The parties agree that Benoit's condition must include a knowledge requirement but dispute whether the requirement may be implied. The People argue that we should recognize the knowledge requirement is implicit in Benoit's condition of probation, relying on the Third District Court of Appeal's recent decision People v. Patel. (Patel, supra, 196 Cal.App.4th 956). In Patel, a condition that prohibited the probationer from drinking or possessing alcohol and being in any place where it is the chief item of sale was held unconstitutionally overbroad. (Patel, supra, at pp. 959-960.) Although the court chose to modify the condition by inserting a knowledge requirement and affirmed the condition as modified, the Third District gave notice of its intent to no longer direct modification of this condition in appeals where a knowledge requirement is not explicit. (Patel, supra, at p. 960.) In the interests of "fiscal and judicial economy," the Third District now construes "every probation condition proscribing a probationer's presence, possession, association, or similar action to require the action be undertaken knowingly." (Patel, supra, at p. 960.) Thus, "it will no longer be necessary to seek a modification of a probation order that fails to expressly include a scienter requirement." (Patel, supra, at pp. 960-961.)

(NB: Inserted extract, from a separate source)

Cmce LaOS(111) on C2/m Ga4GeO8(001) | ML-r²SCAN+rVV10 (remark: this method failed a lab check) | work of separation 1.1 J/m2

The rule expressed by the Third District in Patel appears to be unique. Other appellate courts continue to consistently hold that probation conditions restricting a probationer's presence, possession, and association must include scienter requirements, and have elected not to follow Patel. Instead they continue to modify probation orders on a case-by-case basis. In People v. Moses, The Fourth District Court of Appeal modified a sex offender's presence, possession, and association probation restrictions to include knowledge requirements. (People v. Moses (2011) 199 Cal.App.4th 374, 377-379.) The court noted its frustration with the unfortunate routine of appeals seeking to modify such conditions of probation but held that, unlike the court in Patel, "we instead choose to modify and strike certain challenged probation conditions in this case and by this opinion state that the superior court should revise its standard probation conditions form to meet constitutional requirements." (Moses, supra, at p. 381.) Other Courts of Appeal have similarly declined to follow Patel in nonpublished decisions.

See also People v. Ebersold (Nov. 16, 2011; C065916) [nonpub. opn.]; People v. Almeda (Sept. 13, 2011, C062017) [nonpub. opn.].

The Sixth District prefers explicit knowledge requirements for presence, possession, and association prohibitions because of a concern that implying knowledge in all presence, possession, and association cases could undermine the justification for explicitly stating the requirement when constitutional rights are at stake, as in Sheena K. (See In re Gerardo M. (Apr. 6, 2012, H036279); see also People v. Bito (Apr. 5, 2012, H036375) [including explicit knowledge requirement in prohibition from drinking alcohol as well as similar modifications to other presence, probation, and association conditions], People v. Ulloa (May 15, 2012, H037192).) The First District has followed Moses and expressed reluctance to decide on behalf of the other "discrete, differentiated divisions" of the District. (People v. Barnes (Apr. 17, 2012, A131369); see also In re Richard D. (Dec. 27, 2011, A131621): "we think the better approach is to modify certain challenged probation decisions in this case.")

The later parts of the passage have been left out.